Promising metallurgical results from Flagship Minerals’ (ASX: FLG) Pantanillo gold project in Chile’s prolific Maricunga belt have revealed rapid gold recoveries exceeding 80 per cent in oxide material, cementing the project’s potential for a low-cost heap leach operation.
The company’s review of historic drill holes yielded a 79.8 per cent gold recovery in bottle roll tests from oxide material. Column leach tests reported an exciting 80 per cent recovery, suggesting the cost-effective heap leach mining is well and truly on the books.
The project hosts a non-JORC-compliant foreign estimate of 47.4 million tonnes at 0.69 grams per tonne (g/t) gold for 1.05 million ounces of gold, with most of the resource sitting in oxide material.
The oxide results look ideal for heap leaching. Flagship is eyeing dump leaching to slash costs as it would allow the company to skip crushing, screening and rehandling material at the project.
The data mirrors Rio2 Limited’s Fenix Gold Project, 40 kilometres north, which achieved 75 per cent recovery via dump leaching at 0.48g/t gold. Rio2 achieved an impressive projected all-in sustaining cost of just US$1237 an ounce (A$1850/ounce).
Flagship says Pantanillo’s similar leach kinetics signal a low-capex, low-opex pathway to production. It is now powering ahead with confirmatory test work to optimise particle size, recovery and time.

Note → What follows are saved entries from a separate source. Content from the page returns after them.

crystal, space group, system, functional, remark, result, measured
Sr₃Ir₂Ge₂, "Pbcm, no. 57", 193Ir Mössbauer spectroscopy, r²SCAN, -, isomer shift at Ir nuclei with respect to a metallic Ir absorber 0.55 mm/s, -
Pd₅PtSn₄, "Immm, no. 71", -, r²SCAN, -, total DOS at the Fermi energy calculated with SOC 0.28 per eV per atom, -
Ti₃Sn₇O₂₀, "Cmmm, no. 65", -, r²SCAN, -, average QTAIM charge of Ti 2.41 e; average QTAIM charge of Sn 2.62 e; average QTAIM charge of O -1.28 e, -
C₁₀H₁₆Cl₄CoN₆O₂, "C2/c, no. 15", -, r2SCAN+rVV10, -, N 2p electron count per atom (filled states) 3.2; centroid of the occupied N 2p PDOS (E_VBM = 0) -6.61 eV; H 1s electron count per atom (filled states) 0.5; centroid of the occupied H 1s PDOS (E_VBM = 0) -7.09 eV; Cl 3p electron count per atom (filled states) 5.6; centroid of the occupied Cl 3p PDOS (E_VBM = 0) -2.67 eV, -
C18H15NO3, P-1, -, r2SCAN+rVV10, -, shortest C–H distance 1.08 Å; shortest C–O distance 1.23 Å; shortest C–N distance 1.33 Å; nearest-neighbour C–C distance 1.38 Å, -
YNi4In, F-43m, -, r²SCAN, -, imaginary dielectric function ε2 (interband only) at 3 eV 9.4; imaginary dielectric function ε2 (interband only) at 5 eV 9.8, -
copper germanate (CuGeO₃), "P-1, no. 2", -, HSE06, -, calculated band-gap energy 3.9 eV, "CuGeO3 (orthorhombic chain germanate, Pmma): band gap 3.5 eV (optical absorption)"
TiCu2Au2, C2/m, -, r²SCAN, -, atomic volume 15 A^3/atom, -
PdRh₂Te₂, "Ibam, no. 72", -, r²SCAN, -, imaginary dielectric function ε2 (interband only) at 3 eV 12; imaginary dielectric function ε2 (interband only) at 5 eV 6.4, -
NiZrTeO₆, "P-31c, no. 163", -, r2SCAN+U, -, effective mass of electrons 0.64 m_0, -
CsZn₂UCl₈, "R-3, no. 148", -, r2SCAN+U, -, m(U) 2.73 μ_B, -
Ca2AuAl3, P63/mmc, -, r²SCAN, -, bulk modulus 72 GPa, -
silicon (Si), "C2/m, no. 12", -, r²SCAN, -, 11 component of the elastic stiffness tensor in Voigt notation 150 GPa; 12 component of the elastic stiffness tensor in Voigt notation 36.6 GPa; 13 component of the elastic stiffness tensor in Voigt notation 58.8 GPa; 22 component of the elastic stiffness tensor in Voigt notation 181 GPa; 23 component of the elastic stiffness tensor in Voigt notation 48.6 GPa; 33 component of the elastic stiffness tensor in Voigt notation 179 GPa, -
KGeWO₅, "C2/c, no. 15", -, r2SCAN+U, -, average QTAIM charge of K 0.86 e; average QTAIM charge of Ge 2.48 e; average QTAIM charge of W 2.96 e; average QTAIM charge of O -1.26 e, -
NpIn₇, "Fm-3m, no. 225", -, r²SCAN, -, Np 6d electron count per atom (filled states) 2.7; occupied Np 6d band center relative to the Fermi level -2.40 eV; Np 5f electron count per atom (filled states) 4.1; occupied Np 5f band center relative to the Fermi level -1.32 eV; In 5s electron count per atom (filled states) 1.2; occupied In 5s band center relative to the Fermi level -4.82 eV, -
ErLu₂N₃, "P-3m1, no. 164", -, r²SCAN, 4f levels left out, E_hull 2 meV per atom; crystallographic density Dx 11.45 g/cm3, -
La₂ON, "P-3m1, no. 164", -, r²SCAN, -, CIELAB lightness L* 52; CIELAB red-green coordinate a* 2; b* 1; chroma (C*ab) 2, -
V₃Si₂, "P4/mbm, no. 127", -, r²SCAN, -, net magnetization 0.2 μ_B/atom, -
Ag₃Zn₂F₈, "C2/m, no. 12", -, r2SCAN shifted to the HSE06 gap, -, RI (long-wavelength limit) 2.37; optical dielectric constant 5.60; n at 589 nm 1.59; birefringence in the long-wavelength limit 1.518; Δn at 589 nm 0.422; threshold energy for direct absorption of 1 per micrometer 0.77 eV, -
Ag2ICl4, C2/m, -, r2SCAN+rVV10, -, atomic volume 28 A^3/atom, -
C₁₈H₁₃NO, "C2/c, no. 15", -, r2SCAN+rVV10, -, rigidity modulus 4.2 GPa; Young's modulus E 11.3 GPa; Poisson's ratio 0.34; crystallographic density Dx 1.41 g/cm3; bulk modulus under hydrostatic loading 11.6 GPa; universal anisotropic index 6.9, -
Mg₂Pt₄In₃, "Cmce, no. 64", -, r²SCAN, -, ΔHf -0.6 eV atom⁻¹, -
K₂PuO₂F₄, "C2/m, no. 12", -, r²SCAN, -, net magnetization 0.2 μ_B/atom, -
Mg₂Rh₄GaSi, "P4/mmm, no. 123", -, r²SCAN, -, "ħω_p (intraband, unscreened) 4.76 eV; smallest principal Drude plasma energy ħω_p 4.69 eV; lowest plasmon energy 19.18 eV; solar energy absorption of an opaque layer 46 %; visible transmittance T_vis at a film thickness of 10 nm 27 %; bandwidth of hyperbolic dispersion 0.00 eV", -
Cs₂SrPbCl₆, "Fm-3m, no. 225", -, r2SCAN+rVV10, -, average QTAIM atomic volume of Cs 43.7 Å3; average QTAIM atomic volume of Sr 17.7 Å3; average QTAIM atomic volume of Pb 22.7 Å3; average QTAIM atomic volume of Cl 37.5 Å3, -
Y2AlB2, Cmmm, -, r²SCAN, -, reflectivity for light of wavelength 450 nm 47 %; reflectivity for light of wavelength 550 nm 45 %; reflectivity for light of wavelength 633 nm 43 %; reflectivity for light of wavelength 650 nm 42 %, -
Ca₂ZnIn, "P4/mmm, no. 123", -, r²SCAN, -, plasma energy ħω_p 5.58 eV; rms Fermi velocity ⟨v_F²⟩^(1/2) 7.77 ×10⁵ m/s; ρ·λ 13.5 ×10⁻¹⁶ Ω m²; minimum plasma energy ħω_p 4.42 eV; Drude plasma energy (maximum over directions) 6.08 eV; resistivity scaling figure of merit ρλ for the best axis 11.8 ×10⁻¹⁶ Ω m², -
TlHgUCl6, P-31c, -, r2SCAN+rVV10, -, calculated direct gap Eg^dir 0.85 eV; calculated band-gap energy (incl. SOC) 0.67 eV, -
ScNi₂Al, "P6₃/mmc, no. 194", -, r²SCAN, -, wavelength of the reflectance dip 410 nm; reflectivity at the dip wavelength 38 %, -
LaTiTa₃O₁₁, "C2, no. 5", -, r²SCAN, -, cohesive energy including spin-orbit coupling 7.21 eV atom⁻¹, -
potassium tetrafluoroferrate(III) (KFeF₄), "Pnma, no. 62", -, r2SCAN+U, -, average QTAIM atomic volume of K 19.2 Å3; average QTAIM atomic volume of Fe 7.2 Å3; average QTAIM atomic volume of F 15.3 Å3, -
ScTi₂Co₂, "P4/mbm, no. 127", -, r²SCAN, -, imaginary dielectric function ε2 (interband only) at 3 eV 20; imaginary dielectric function ε2 (interband only) at 5 eV 7.9, -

The company is also tapping into Anglo American’s recently acquired 30,000m of drilling datasets to convert its 1.05-million-ounce foreign estimate into a JORC-compliant resource.
Infill and extensional drilling is set for later this year to target oxide and sulphide upside at the project’s Pantanillo Central, Quebrada Pantanillo and Oro 52 prospects.

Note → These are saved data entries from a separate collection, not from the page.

Simulation summary

Q: What does DFT-PBEsol give for the neutral V_{As} defect (site 1 of 5) in triclinic InAl5PAs5 (P1) (36-atom cell, from the pure elements)?
A: The formation enthalpy is 3.38 eV.

Task: estimate the DFT-r2SCAN result for the neutral v_{Zr} defect in cubic ZrV4W (F-43m) (24-atom cell, from the pure elements).
Answer: formation enthalpy 5.42 eV

Q: What does DFT-PBEsol give for the neutral V_{Sn} defect (4-fold site) in tetragonal ordered BaMg2Sn1.5Ge0.5 (P-4m2) (30-atom cell, from the pure elements)?
A: The formation enthalpy is 0.82 eV.

Task: estimate the DFT-r2SCAN result for a neutral C interstitial in Ca2Zn3GaGe4 (P-4m2) (30-atom cell, from the pure elements).
Answer: formation enthalpy 2.51 eV

Q: What does SevenNet-0 (machine-learned potential) give for the neutral V_{O} defect (site 3 of 8) in trigonal ordered Mg0.375Cd0.125Zn0.5O (P3m1) (48-atom cell, from the pure elements)?
A: The formation enthalpy is 2.10 eV.

Q: What does DFT-PBEsol give for a neutral H interstitial in YIr3 (C2/m) (36-atom cell, Y-rich)?
A: The formation enthalpy is 0.18 eV.

Task: estimate the DFT-r2SCAN result for a neutral In vacancy in InCoSb (F-43m) (24-atom cell, from the pure elements).
Answer: formation enthalpy 1.36 eV

Task: estimate the optB88-vdW result for a neutral Bi vacancy (next to 3 Bi and 3 Se) in SnBiSe (P3m1) (24-atom cell, from the pure elements) (remark: doubtful: it includes the strain energy of another functional's geometry).
Answer: formation enthalpy 1.20 eV

Q: What does DFT-PBEsol give for the neutral Ni_{Pd} defect in cubic Pd2NiZn (Fm-3m) (32-atom cell, from the pure elements)?
A: The formation enthalpy is 0.60 eV.

Task: estimate the mBEEF result for a neutral V interstitial in VNbO4 (Pmma) (24-atom cell, from the pure elements) (remark: doubtful: it includes the strain energy of another functional's geometry).
Answer: formation enthalpy 2.00 eV

Q: What does DFT-r2SCAN give for a neutral Sb-on-Br antisite in Sr3SbBr3 (Pm-3m) (28-atom cell, from the pure elements)?
A: The formation enthalpy is 4.43 eV.

Q: What does r²SCAN+SOC give for a neutral B-on-Pt antisite (12-fold site) in CaPt3B (Pm) (30-atom cell, from the pure elements) (remark: doubtful: it includes the strain energy of another functional's geometry)?
A: The formation enthalpy is 2.36 eV.

Task: estimate the optPBE-vdW result for the neutral Ti_{i} defect in tetragonal ordered Zr0.25Ti0.75O2 (P-4m2) (48-atom cell, from the pure elements) (remark: doubtful: it includes the strain energy of another functional's geometry).
Answer: formation enthalpy 0.04 eV

Q: What does DFT-PBEsol give for a neutral N vacancy (next to 1 Al and 3 Ga) in GaAl3N3As (P3m1) (32-atom cell, from the pure elements)?
A: The formation enthalpy is 3.14 eV.

Task: estimate the PET-OMat-S (machine-learned potential) result for the neutral v_{S} defect (site 2 of 4) in trigonal W3VS4Se4 (P3m1) (36-atom cell, from the pure elements) (remark: doubtful: it includes the strain energy of another functional's geometry).
Answer: formation enthalpy 1.83 eV

Task: estimate the DFT-PBEsol result for the neutral V_{Ga} defect (site 3 of 3) in monoclinic Ga3Al3N5P (Cm) (36-atom cell, from the pure elements).
Answer: formation enthalpy 5.72 eV

Q: What does DFT (LDA) give for the neutral V_{Li} defect in cubic LiSr2RuO6 (Fm-3m) (40-atom cell, from the pure elements) (remark: doubtful: it includes the strain energy of another functional's geometry)?
A: The formation enthalpy is 5.15 eV.

Q: What does DFT (LDA) give for a neutral P interstitial in YNi2GeP (I4mm) (25-atom cell, from the pure elements) (remark: doubtful: it includes the strain energy of another functional's geometry)?
A: The formation enthalpy is 2.33 eV.

Q: What does DFT-HSE06 give for the neutral v_{W} defect (site 2 of 3) in orthorhombic VW3N4 (Pmm2) (32-atom cell, from the pure elements) (remark: doubtful: it includes the strain energy of another functional's geometry)?
A: The formation enthalpy is -2.71 eV.

Task: estimate the DFT-HSE06 result for the neutral Ge_{C} defect (site 1 of 3) in monoclinic Ge8Si5C3 (Cm) (48-atom cell, from the pure elements) (remark: doubtful: it includes the strain energy of another functional's geometry).
Answer: formation enthalpy -2.00 eV

Q: What does DFT-r2SCAN give for the neutral V_{Sr} defect in monoclinic SrPbCdO2Cl2 (Cm) (28-atom cell, from the pure elements)?
A: The formation enthalpy is 8.76 eV.

Task: estimate the MS1 result for a neutral Si vacancy (next to 2 Ni and 1 Si) in Sr2NiSi3 (Pmm2) (24-atom cell, from the pure elements) (remark: doubtful: it includes the strain energy of another functional's geometry).
Answer: formation enthalpy 2.10 eV

Task: estimate the MS2 result for the neutral V_{O} defect (site 4 of 4) in hexagonal Sn6GeO8 (P6_3mc) (30-atom cell, from the pure elements) (remark: doubtful: it includes the strain energy of another functional's geometry).
Answer: formation enthalpy 3.41 eV

Q: What does MACE-MPA-0 (machine-learned potential) give for the neutral V_{Si} defect (site 2 of 5) in monoclinic Ge5Si7 (P2) (48-atom cell, Ge-rich)?
A: The formation enthalpy is 2.30 eV.

Q: What does vdW-DF give for the neutral H_{i} defect in tetragonal MgHf4N5 (I4/m) (30-atom cell, from the pure elements) (remark: doubtful: it includes the strain energy of another functional's geometry)?
A: The formation enthalpy is 1.78 eV.

Q: What does r²SCAN+SOC give for the neutral Te_{Cd} defect (next to 1 Se and 3 Te) in trigonal ordered Mg0.25Cd0.75Se0.25Te0.75 (P3m1) (32-atom cell, from the pure elements) (remark: doubtful: it includes the strain energy of another functional's geometry)?
A: The formation enthalpy is 2.63 eV.

Task: estimate the PET-OMAD-S (machine-learned potential) result for a neutral Sb vacancy (site 3 of 7) in InGa7PSb7 (Cm) (32-atom cell, from the pure elements).
Answer: formation enthalpy 2.51 eV

Task: estimate the DFT-r2SCAN result for the neutral V_{Ir} defect in orthorhombic HfIrGe (Pnma) (24-atom cell, from the pure elements).
Answer: formation enthalpy 1.99 eV

Task: estimate the DFT-PBEsol result for a neutral O vacancy in Y3NO3 (R-3m) (28-atom cell, from the pure elements).
Answer: formation enthalpy 6.70 eV

Q: What does r²SCAN+D3(BJ)-ATM give for the neutral V_{Pt} defect (10-fold site) in hexagonal HfPtAl (P-62c) (36-atom cell, from the pure elements)?
A: The formation enthalpy is 4.41 eV.

Task: estimate the PET-OMat-S (machine-learned potential) result for the neutral As_{Sb} defect in orthorhombic Al6As5Sb (Pmm2) (48-atom cell, from the pure elements).
Answer: formation enthalpy -0.78 eV

Q: What does MACE-MPA-0 (machine-learned potential) give for the neutral Os_{Y} defect in hexagonal YOs3B2 (P6/mmm) (36-atom cell, from the pure elements)?
A: The formation enthalpy is 3.44 eV.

Flagship’s strategy is to define sufficient mineral resources that will support considerations for project development consisting of open-pit mining and heap leach processing, with an aim to produce 100,000 ounces of gold per year for more than 10 years. The leaching testwork results further confirm Pantanillo’s credentials as a large, scalable heap leach opportunity with substantial strike and down dip extension potential.
Flagship Minerals Managing Director Paul Lock
Pantanillo sits at the heart of the Maricunga gold belt, a region rich with multi-million-ounce gold deposits. The belt features more than 65 million ounces of gold, anchored by Newmont-Barrick’s 27-million-ounce Norte Abierto mine 40km southwest of Pantanillo. Kinross’s 10.7-million-ounce Maricunga project lies 25km west, and Hochschild’s 11-million-ounce Volcan deposit is just 10km northwest of Flagship’s project.

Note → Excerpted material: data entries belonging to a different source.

Computed values

Within hybrid DFT (HSE06), ordered Ga2Te1.5Se1.5 (P1, No. 1) (at 4 GPa) is found to have a calculated band-gap energy of 1.89 eV.
Within DFT (r2SCAN), Ga4BSb5 (Imm2) (remark: doubtful) is found to have an electron band mass of 0.05 m0.
Cd2Zn2S3Se (Cmm2) was studied in WC, where its E_f equals -0.68 eV per atom.
Al1 F2 O6 Sc1 Se2 (Pm, No. 6) was studied in DFT (PBEsol), where its E_f equals -2.11 eV per atom.
NbCr3 (Immm) was studied in revTPSS (remark: doubtful: it includes the strain energy of another functional's geometry), where its E_f equals 0.14 eV per atom.
Within WC, MgYSiGe2 (P3m1) is found to have a V/N of 21.0 Å^3/atom.
Ti2Pt2GeSi (R3m) (-1% biaxial strain in the (0001) plane) was studied in DFT (r2SCAN), where its lowest q = 0 optical phonon frequency ν_opt (minus sign if imaginary) equals 61.92 cm⁻¹, its orientationally averaged electronic relative permittivity ε_r,∞ equals 16.75 and its direction-averaged n(0) equals 4.092.
In1 N3 Sc2 (Immm, No. 71) (+2% uniaxial strain along [100]) was studied in r2SCANh, where its calculated smallest valence-to-conduction band gap at the same k-point equals 2.760 eV.
Ba2 Cd1 O3 (C2/c, No. 15) was studied in DFT-LDA, where its calculated smallest valence-to-conduction band gap at the same k-point equals 1.979 eV.
Ba2O8I3Br (C2) was studied in DD-r2SCANH, where its calculated band-gap energy equals 3.52 eV.
Within PBEsol+D3(BJ)+SOC, disodium diselenide (R3m, No. 160) is found to have a calculated smallest valence-to-conduction band gap at the same k-point of 0.211 eV.
N5 Ta1 Ti2 W2 (P3m1, No. 156) was studied in DFT (r2SCAN), where its DOS near E_F (about ±0.2 eV) equals 0.396 states/eV per atom.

The 110-square-kilometre project area holds an array of geophysical targets linked to magnetite and pyrite that light up under magnetics.
Recent drilling of priority targets unearthed girthy intercepts such as 116m at 1.5g/t gold and 493m at 0.53g/t from 9m. The results highlight Pantanillo’s shallow scale for bulk-tonnage open-pit mining.
With gold prices soaring past $5500 an ounce, Flagship is moving to rapidly cash in on a red-hot market, touting 100,000 ounces per year production targets for Pantillo, which it acquired less than six months ago.
Flagship is leveraging its Anglo-American dataset, acquired for US$2.85 million, to fast-track the development, while it explores targets such as Pantanillo Central and T1 for broader resource growth potential. It says large alteration zones northwest of the resource and geophysical anomalies southeast signal substantial gold upside.
If Flagship confirms a low-cost heap leach operation for Pantanillo and a fresh one-million-ounce JORC-compliant resource, it could race into feasibility studies for a project that could deliver stellar economics in a booming gold market.